Using the text about exiting your business below, please mark each statement yes or no according to whether it agrees with the text, and quote the deciding words exactly: (a) the very large client wants only a small part of what you produce; (b) you are the only person in your business with the depth of industry experience to deliver all of the services; (c) your expenses have gone down as your revenue has exploded.

=== Extract to read ===

MileWide

So, one of the key questions I ask when talking about exiting your business is:
“how reliant is your business on any one customer, supplier, employee or even on you?”

More times than not,  the answer will usually suggest that there is on a reliance on at least one of these.

I’m sure there are many reasons and justifications why this is:

  1. maybe it’s because you’ve landed a very large client because they want all you produce, consuming all your business has available. You keep delivering and they keep broadening the list of products and services they want you to supply.
  2. may it’s because once you found the supplier that delivered what you wanted, you didn’t/haven’t ever bothered trying to find anyone else, leaving you to focus on other tasks.
  3. maybe it’s because you brought someone in to help you as your business grew, with them making some of the activities their own and knowing more than anyone else about them.
  4. maybe it’s because you’ve done an excellent job serving a small number of great customers and they ask you personally to handle more of their work.

From a saleability point of view, that’s not such a good thing for a number of reasons:

  1.  Are you locked into pricing and timeframes that means your business cannot make an impact on increasing margins (whether you like it or not).
  2. Are leaving your business at the mercy (to some extent) of not having a backup supply arrangement.
  3. Are you allowing one to have a lot of power with one without having locked them in?
  4. Are you making good money serving the expanding needs of this small list of “great customers” so you keep falling deeper and deeper into the trap.

Pretty soon, your business’s offering is an inch deep and a mile wide and the only person in your business with the depth of industry experience to deliver all of the services is YOU. But you’re trapped because your expenses have crept up as your revenue has exploded – leaving you dependent on the sales you get from a small group of demanding customers.

With no more hours in the day, your business stalls and you run on a hamster wheel just trying to keep what you’ve got.

Is this sounding familiar?

=== Data excerpts ===

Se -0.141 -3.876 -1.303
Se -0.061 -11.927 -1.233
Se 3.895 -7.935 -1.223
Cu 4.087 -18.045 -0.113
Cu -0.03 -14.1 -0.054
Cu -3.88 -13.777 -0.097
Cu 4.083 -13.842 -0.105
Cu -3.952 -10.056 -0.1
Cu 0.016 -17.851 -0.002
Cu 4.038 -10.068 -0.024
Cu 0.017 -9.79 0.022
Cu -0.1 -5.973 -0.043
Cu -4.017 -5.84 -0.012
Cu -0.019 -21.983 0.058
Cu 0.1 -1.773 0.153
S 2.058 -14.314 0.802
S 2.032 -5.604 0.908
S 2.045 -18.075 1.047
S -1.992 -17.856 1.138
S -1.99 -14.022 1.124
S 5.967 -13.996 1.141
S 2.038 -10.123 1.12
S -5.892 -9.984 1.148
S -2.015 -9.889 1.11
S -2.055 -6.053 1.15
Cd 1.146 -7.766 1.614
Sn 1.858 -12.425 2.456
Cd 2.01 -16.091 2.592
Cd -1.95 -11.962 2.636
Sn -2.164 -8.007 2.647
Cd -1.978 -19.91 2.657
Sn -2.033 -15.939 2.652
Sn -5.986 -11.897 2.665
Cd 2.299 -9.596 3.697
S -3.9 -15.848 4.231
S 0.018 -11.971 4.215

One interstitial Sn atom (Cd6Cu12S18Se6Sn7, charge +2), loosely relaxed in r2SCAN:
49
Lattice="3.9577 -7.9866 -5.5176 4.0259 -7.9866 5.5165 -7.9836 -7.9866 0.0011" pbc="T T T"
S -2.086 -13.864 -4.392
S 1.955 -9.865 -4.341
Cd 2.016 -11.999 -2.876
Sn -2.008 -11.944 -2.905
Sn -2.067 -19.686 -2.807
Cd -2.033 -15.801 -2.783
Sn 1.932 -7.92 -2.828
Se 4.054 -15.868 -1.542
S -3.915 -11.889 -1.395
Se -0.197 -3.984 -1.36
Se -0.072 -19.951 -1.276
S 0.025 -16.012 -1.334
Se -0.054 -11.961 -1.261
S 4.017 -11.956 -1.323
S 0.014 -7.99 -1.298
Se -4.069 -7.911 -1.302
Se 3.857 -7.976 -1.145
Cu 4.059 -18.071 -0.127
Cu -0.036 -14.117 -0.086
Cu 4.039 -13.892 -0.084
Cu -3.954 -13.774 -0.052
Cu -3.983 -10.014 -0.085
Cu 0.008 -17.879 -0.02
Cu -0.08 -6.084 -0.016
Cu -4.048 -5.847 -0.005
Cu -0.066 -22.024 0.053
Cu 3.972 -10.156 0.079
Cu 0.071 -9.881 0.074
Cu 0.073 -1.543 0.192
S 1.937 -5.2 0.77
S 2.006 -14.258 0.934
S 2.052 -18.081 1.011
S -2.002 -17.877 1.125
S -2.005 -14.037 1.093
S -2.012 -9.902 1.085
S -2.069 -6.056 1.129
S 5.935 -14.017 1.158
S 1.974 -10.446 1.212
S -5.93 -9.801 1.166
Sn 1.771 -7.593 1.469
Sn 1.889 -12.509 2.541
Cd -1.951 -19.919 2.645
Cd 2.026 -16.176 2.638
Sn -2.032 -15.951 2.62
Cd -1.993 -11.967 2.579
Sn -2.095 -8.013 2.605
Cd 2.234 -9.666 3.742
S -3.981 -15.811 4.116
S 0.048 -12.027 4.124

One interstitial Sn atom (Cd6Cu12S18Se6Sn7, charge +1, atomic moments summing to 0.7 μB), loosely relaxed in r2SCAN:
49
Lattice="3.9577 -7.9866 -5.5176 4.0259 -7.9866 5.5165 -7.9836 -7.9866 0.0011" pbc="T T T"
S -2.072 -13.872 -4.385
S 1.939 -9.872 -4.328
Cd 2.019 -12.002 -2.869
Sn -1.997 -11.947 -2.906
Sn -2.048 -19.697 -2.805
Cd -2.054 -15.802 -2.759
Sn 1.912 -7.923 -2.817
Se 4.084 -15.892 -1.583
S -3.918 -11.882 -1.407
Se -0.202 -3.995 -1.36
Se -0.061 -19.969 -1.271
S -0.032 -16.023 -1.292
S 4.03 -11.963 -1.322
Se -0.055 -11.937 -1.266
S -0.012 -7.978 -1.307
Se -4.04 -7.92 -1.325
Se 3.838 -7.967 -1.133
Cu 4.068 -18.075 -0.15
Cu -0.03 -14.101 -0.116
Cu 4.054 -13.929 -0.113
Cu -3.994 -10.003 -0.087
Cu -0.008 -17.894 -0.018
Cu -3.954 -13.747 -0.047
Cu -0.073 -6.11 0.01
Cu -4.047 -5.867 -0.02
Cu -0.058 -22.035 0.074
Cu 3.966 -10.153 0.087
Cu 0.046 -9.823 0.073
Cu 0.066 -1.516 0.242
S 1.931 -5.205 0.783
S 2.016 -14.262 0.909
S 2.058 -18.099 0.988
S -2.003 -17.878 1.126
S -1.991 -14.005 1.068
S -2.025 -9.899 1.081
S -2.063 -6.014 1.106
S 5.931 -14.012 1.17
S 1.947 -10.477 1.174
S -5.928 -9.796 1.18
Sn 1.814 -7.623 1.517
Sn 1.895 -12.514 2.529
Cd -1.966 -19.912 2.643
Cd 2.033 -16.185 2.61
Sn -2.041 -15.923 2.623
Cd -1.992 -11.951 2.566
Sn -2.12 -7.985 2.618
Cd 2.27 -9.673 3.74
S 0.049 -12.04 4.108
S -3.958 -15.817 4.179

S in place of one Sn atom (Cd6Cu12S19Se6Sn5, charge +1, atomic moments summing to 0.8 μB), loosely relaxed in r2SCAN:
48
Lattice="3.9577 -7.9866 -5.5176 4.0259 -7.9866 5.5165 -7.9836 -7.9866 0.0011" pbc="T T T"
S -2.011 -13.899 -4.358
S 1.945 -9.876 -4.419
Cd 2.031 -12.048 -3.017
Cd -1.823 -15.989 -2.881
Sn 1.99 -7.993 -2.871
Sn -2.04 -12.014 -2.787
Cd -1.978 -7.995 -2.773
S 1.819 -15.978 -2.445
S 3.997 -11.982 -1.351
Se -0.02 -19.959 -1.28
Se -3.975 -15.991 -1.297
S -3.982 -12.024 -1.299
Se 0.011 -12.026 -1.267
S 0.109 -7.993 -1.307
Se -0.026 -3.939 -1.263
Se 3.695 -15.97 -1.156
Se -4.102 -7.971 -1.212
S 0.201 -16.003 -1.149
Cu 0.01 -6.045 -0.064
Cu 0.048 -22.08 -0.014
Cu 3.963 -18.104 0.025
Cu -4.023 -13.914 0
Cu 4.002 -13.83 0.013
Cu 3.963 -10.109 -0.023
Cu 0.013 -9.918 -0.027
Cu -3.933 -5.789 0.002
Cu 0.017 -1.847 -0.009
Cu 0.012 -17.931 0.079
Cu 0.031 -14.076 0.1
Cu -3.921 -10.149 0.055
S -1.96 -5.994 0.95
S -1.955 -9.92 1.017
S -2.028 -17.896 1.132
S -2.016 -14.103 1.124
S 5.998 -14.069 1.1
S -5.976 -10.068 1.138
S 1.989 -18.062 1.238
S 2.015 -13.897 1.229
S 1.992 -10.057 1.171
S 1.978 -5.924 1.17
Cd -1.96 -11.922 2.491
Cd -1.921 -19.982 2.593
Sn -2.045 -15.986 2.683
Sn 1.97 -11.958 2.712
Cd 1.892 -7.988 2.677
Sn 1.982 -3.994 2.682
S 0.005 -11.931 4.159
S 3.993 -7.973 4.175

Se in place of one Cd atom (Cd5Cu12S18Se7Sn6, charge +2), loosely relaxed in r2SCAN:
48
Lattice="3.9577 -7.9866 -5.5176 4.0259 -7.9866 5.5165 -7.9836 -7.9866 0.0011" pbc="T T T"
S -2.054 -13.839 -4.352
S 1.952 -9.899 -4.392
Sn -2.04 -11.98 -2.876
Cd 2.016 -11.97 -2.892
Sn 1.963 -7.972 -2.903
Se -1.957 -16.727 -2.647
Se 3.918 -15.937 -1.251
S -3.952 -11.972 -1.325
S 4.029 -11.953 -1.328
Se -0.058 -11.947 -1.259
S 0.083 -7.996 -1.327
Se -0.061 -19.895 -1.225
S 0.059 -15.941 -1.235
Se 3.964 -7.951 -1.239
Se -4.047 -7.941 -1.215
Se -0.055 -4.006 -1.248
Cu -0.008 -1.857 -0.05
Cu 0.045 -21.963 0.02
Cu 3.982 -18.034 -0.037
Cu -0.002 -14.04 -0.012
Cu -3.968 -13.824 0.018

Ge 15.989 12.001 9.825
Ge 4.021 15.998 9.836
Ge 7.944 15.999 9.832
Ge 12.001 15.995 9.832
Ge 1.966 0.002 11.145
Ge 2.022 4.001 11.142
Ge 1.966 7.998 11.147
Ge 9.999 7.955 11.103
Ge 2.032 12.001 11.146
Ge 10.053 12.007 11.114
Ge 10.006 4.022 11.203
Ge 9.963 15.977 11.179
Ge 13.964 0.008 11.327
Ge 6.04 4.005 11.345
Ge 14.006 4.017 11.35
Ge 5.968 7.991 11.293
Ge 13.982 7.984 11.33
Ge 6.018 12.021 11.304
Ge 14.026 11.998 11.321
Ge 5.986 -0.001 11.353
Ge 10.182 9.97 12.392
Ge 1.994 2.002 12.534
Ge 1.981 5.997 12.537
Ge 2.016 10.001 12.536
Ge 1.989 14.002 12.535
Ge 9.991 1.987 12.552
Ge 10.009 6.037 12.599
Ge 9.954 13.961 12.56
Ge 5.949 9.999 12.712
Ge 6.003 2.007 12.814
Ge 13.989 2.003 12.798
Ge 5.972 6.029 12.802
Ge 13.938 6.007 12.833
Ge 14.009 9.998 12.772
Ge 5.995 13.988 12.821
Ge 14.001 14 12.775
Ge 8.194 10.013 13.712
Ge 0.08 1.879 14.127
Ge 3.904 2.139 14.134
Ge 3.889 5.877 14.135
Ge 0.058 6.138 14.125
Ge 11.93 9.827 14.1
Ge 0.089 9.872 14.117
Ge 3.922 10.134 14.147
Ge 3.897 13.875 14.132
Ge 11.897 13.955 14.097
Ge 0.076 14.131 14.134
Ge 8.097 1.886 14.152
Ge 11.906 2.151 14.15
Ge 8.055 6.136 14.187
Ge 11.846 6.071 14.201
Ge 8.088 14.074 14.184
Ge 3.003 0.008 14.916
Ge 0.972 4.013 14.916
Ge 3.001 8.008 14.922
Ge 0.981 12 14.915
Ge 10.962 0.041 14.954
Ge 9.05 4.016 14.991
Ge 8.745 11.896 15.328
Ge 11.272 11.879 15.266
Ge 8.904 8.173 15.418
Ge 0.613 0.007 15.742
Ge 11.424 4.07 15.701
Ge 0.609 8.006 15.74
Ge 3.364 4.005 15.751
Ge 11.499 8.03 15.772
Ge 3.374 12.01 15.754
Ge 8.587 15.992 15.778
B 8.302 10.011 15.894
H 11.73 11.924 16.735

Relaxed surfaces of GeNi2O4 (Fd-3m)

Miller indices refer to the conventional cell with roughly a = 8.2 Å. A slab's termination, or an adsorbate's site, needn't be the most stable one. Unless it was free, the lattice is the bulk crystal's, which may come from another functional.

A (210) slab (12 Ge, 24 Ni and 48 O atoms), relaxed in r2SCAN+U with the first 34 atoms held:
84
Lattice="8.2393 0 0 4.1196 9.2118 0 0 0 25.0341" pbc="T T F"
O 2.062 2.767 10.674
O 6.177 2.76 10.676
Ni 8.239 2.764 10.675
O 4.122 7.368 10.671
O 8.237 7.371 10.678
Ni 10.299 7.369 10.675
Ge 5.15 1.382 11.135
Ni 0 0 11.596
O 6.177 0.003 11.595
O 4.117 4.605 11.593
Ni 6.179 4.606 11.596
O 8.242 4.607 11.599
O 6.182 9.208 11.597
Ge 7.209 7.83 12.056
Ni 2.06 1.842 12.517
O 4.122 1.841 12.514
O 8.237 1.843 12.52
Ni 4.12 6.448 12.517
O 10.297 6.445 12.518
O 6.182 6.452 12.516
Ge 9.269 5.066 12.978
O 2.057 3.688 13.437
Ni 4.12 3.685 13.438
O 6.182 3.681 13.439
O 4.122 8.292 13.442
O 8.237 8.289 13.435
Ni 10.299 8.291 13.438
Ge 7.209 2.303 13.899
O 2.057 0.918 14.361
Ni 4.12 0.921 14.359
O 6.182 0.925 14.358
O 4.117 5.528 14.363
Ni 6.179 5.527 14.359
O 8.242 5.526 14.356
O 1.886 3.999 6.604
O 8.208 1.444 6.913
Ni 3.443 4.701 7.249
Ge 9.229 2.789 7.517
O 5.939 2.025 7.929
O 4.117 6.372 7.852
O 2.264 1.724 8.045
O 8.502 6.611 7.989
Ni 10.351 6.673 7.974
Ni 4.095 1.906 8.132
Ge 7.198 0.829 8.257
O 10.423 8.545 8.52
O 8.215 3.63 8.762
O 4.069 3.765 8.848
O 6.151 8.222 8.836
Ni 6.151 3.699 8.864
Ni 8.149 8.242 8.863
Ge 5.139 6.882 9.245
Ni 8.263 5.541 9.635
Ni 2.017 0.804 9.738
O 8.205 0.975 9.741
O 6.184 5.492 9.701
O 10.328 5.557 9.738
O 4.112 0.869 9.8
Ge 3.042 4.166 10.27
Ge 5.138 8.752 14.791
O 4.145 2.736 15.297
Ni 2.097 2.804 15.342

===

> [Your response]
(a) No: "they want all you produce"
(b) Yes: "the only person in your business with the depth of industry experience to deliver all of the services is YOU"
(c) No: "your expenses have crept up as your revenue has exploded"